Skip to contents

This function performs a single collapsed Gibbs sampling pass over all non-zero document–term entries. Each (d, v, count) triple is treated as `count` replicated word tokens sharing the same topic assignment.

Usage

eLDA_pass_b_fast(mod, count, ndsum, NZ, V, K, alpha, beta)

Arguments

mod

List with current sampler state: z, nd, nw, and nwsum as described above.

count

IntegerMatrix of size NZ×3, where each row is a triple (d, v, c) with 0-based indices: document index d, word index v, and count c for that (doc, word) pair.

ndsum

IntegerVector of length D; total token count per document (i.e., ndsum[d] = sum_k nd(d,k)).

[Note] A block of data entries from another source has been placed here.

Relaxed crystal structures

LiBiTi2O6 (R3), relaxed in r2SCAN:
{"group": "R3", "cell": {"a": 5.384, "c": 13.684}, "sites": [["Li", "3a", 0, 0, 0], ["Bi", "3a", 0, 0, 0.48], ["Ti", "3a", 0, 0, 0.21], ["Ti", "3a", 0, 0, 0.7096], ["O", "9b", 0.0883, 0.344, 0.2714], ["O", "9b", 0.1058, 0.7646, 0.7736]]}

NaLiNb2O6 (R3), relaxed in r2SCAN:
{"group": "R3", "cell": {"a": 5.337, "c": 13.873}, "sites": [["Li", "3a", 0, 0, 0], ["Na", "3a", 0, 0, 0.4787], ["Nb", "3a", 0, 0, 0.2156], ["Nb", "3a", 0, 0, 0.7122], ["O", "9b", 0.0595, 0.3364, 0.2795], ["O", "9b", 0.0899, 0.7466, 0.7771]]}

NaLiV2O6 (R3), relaxed in r2SCAN:
{"group": "R3", "cell": {"a": 5.139, "c": 13.385}, "sites": [["Li", "3a", 0, 0, 0], ["Na", "3a", 0, 0, 0.4786], ["V", "3a", 0, 0, 0.2254], ["V", "3a", 0, 0, 0.7224], ["O", "9b", 0.064, 0.3256, 0.2802], ["O", "9b", 0.0969, 0.7628, 0.7773]]}

LiAgNb2O6 (R3), relaxed in r2SCAN:
{"group": "R3", "cell": {"a": 5.38, "c": 13.959}, "sites": [["Li", "3a", 0, 0, 0], ["Ag", "3a", 0, 0, 0.4597], ["Nb", "3a", 0, 0, 0.2153], ["Nb", "3a", 0, 0, 0.7092], ["O", "9b", 0.0591, 0.333, 0.2793], ["O", "9b", 0.1005, 0.7575, 0.7756]]}

NaLiTe2O6 (R3), relaxed in r2SCAN:
{"group": "R3", "cell": {"a": 5.351, "c": 15.157}, "sites": [["Li", "3a", 0, 0, 0.01], ["Na", "3a", 0, 0, 0.4705], ["Te", "3a", 0, 0, 0.2114], ["Te", "3a", 0, 0, 0.6911], ["O", "9b", 0.0615, 0.3542, 0.2691], ["O", "9b", 0.0547, 0.7258, 0.7488]]}

LiTi2SbO6 (R3), relaxed in r2SCAN:
{"group": "R3", "cell": {"a": 5.388, "c": 13.698}, "sites": [["Li", "3a", 0, 0, 0], ["Sb", "3a", 0, 0, 0.4917], ["Ti", "3a", 0, 0, 0.2044], ["Ti", "3a", 0, 0, 0.7121], ["O", "9b", 0.097, 0.3532, 0.2648], ["O", "9b", 0.1109, 0.7683, 0.7722]]}

LiBi2NbO6 (R3), relaxed in r2SCAN:
{"group": "R3", "cell": {"a": 5.691, "c": 14.335}, "sites": [["Bi", "3a", 0, 0, 0], ["Bi", "3a", 0, 0, 0.4922], ["Nb", "3a", 0, 0, 0.2134], ["Li", "3a", 0, 0, 0.7239], ["O", "9b", 0.0946, 0.3348, 0.2727], ["O", "9b", 0.0906, 0.7166, 0.7776]]}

Updated in place.

NZ

Integer, number of non-zero entries (rows in count and length of z).

V

Integer, vocabulary size.

K

Integer, number of topics.

alpha

Scalar Dirichlet prior parameter for document–topic distributions \(\theta_d\) (symmetric).

beta

Scalar Dirichlet prior parameter for topic–word distributions \(\phi_k\) (symmetric).

Value

A list with updated state:

z

Updated topic assignment vector (length NZ).

nd

Updated D×K document–topic counts.

nw

Updated K×V topic–word counts.

nwsum

Updated total word counts per topic.

Details

The state is stored in a list `mod` containing:

z

Integer vector of length NZ; topic assignment for each (d, v, count) triple.

nd

D×K integer matrix; document–topic counts.

nw

K×V integer matrix; topic–word counts.

nwsum

Integer vector of length K; total word count per topic.